## Exercise details:
Every line of the records that holds the word "work" should be copied.

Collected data

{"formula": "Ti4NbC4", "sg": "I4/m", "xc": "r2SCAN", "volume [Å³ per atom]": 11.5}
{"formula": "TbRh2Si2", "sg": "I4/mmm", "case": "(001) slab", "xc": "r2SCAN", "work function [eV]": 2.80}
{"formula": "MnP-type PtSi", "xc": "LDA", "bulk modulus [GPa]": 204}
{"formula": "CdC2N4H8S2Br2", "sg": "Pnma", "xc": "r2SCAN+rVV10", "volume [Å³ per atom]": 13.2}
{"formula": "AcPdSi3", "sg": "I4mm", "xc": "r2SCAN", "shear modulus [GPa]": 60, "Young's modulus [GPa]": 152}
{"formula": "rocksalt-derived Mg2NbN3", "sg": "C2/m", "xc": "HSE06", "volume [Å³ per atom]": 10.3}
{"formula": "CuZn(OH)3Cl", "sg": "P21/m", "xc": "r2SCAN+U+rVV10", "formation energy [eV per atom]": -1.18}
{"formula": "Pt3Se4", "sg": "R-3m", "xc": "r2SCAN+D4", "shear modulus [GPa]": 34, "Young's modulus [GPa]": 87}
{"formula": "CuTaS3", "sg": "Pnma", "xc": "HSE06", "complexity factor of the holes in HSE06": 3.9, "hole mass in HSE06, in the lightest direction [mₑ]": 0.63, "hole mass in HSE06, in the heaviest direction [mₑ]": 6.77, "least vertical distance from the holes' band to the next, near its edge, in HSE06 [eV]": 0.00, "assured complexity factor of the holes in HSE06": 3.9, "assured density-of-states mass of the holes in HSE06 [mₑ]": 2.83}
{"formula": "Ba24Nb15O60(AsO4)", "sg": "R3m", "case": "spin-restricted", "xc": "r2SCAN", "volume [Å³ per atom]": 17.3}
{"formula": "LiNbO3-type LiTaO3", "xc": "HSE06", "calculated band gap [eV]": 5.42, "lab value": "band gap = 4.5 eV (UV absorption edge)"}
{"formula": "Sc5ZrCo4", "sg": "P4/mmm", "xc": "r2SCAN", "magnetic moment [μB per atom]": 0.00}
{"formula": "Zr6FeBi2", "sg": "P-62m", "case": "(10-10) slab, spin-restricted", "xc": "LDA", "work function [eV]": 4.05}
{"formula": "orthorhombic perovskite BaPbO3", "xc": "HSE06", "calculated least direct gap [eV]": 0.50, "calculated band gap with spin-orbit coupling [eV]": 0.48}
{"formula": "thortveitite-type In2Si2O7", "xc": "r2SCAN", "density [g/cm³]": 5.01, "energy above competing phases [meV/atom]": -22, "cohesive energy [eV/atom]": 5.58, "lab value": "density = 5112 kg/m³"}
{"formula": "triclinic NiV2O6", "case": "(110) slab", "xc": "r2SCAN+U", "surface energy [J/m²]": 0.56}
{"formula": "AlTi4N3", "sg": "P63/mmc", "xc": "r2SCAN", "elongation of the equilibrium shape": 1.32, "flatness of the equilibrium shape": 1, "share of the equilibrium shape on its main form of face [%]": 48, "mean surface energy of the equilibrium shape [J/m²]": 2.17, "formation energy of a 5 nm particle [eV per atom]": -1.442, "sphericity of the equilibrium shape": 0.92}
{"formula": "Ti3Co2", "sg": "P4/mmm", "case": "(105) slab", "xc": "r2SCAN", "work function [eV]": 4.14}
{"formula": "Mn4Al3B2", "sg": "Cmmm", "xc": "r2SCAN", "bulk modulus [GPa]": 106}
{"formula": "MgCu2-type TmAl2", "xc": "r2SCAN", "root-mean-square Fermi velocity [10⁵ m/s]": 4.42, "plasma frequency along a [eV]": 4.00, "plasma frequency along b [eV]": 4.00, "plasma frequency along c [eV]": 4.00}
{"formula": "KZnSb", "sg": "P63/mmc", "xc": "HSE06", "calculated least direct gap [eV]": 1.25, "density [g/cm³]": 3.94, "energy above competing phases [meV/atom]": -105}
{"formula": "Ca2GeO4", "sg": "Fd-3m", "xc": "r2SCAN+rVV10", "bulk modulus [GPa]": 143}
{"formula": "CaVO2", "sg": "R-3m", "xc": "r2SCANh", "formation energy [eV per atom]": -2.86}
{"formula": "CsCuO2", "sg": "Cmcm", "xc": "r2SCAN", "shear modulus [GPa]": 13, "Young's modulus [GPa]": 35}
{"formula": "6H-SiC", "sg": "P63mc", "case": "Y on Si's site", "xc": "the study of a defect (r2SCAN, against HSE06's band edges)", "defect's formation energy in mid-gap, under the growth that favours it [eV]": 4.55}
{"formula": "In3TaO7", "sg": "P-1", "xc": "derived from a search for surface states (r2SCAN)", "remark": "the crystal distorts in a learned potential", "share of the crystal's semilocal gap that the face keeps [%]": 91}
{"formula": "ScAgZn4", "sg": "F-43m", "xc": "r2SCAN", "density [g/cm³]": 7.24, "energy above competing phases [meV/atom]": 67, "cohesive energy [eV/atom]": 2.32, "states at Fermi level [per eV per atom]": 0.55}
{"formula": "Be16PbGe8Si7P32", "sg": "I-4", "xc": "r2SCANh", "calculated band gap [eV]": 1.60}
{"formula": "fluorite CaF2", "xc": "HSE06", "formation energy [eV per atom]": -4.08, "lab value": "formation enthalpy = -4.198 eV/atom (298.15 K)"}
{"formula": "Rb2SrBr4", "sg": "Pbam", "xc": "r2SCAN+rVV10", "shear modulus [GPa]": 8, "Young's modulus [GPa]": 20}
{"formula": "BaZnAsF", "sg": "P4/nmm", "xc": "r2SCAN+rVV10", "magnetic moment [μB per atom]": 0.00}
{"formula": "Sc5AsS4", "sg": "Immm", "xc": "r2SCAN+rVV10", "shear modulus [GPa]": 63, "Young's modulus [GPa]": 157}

## Solution to this exercise:
{"formula": "TbRh2Si2", "sg": "I4/mmm", "case": "(001) slab", "xc": "r2SCAN", "work function [eV]": 2.80}
{"formula": "Zr6FeBi2", "sg": "P-62m", "case": "(10-10) slab, spin-restricted", "xc": "LDA", "work function [eV]": 4.05}
{"formula": "Ti3Co2", "sg": "P4/mmm", "case": "(105) slab", "xc": "r2SCAN", "work function [eV]": 4.14}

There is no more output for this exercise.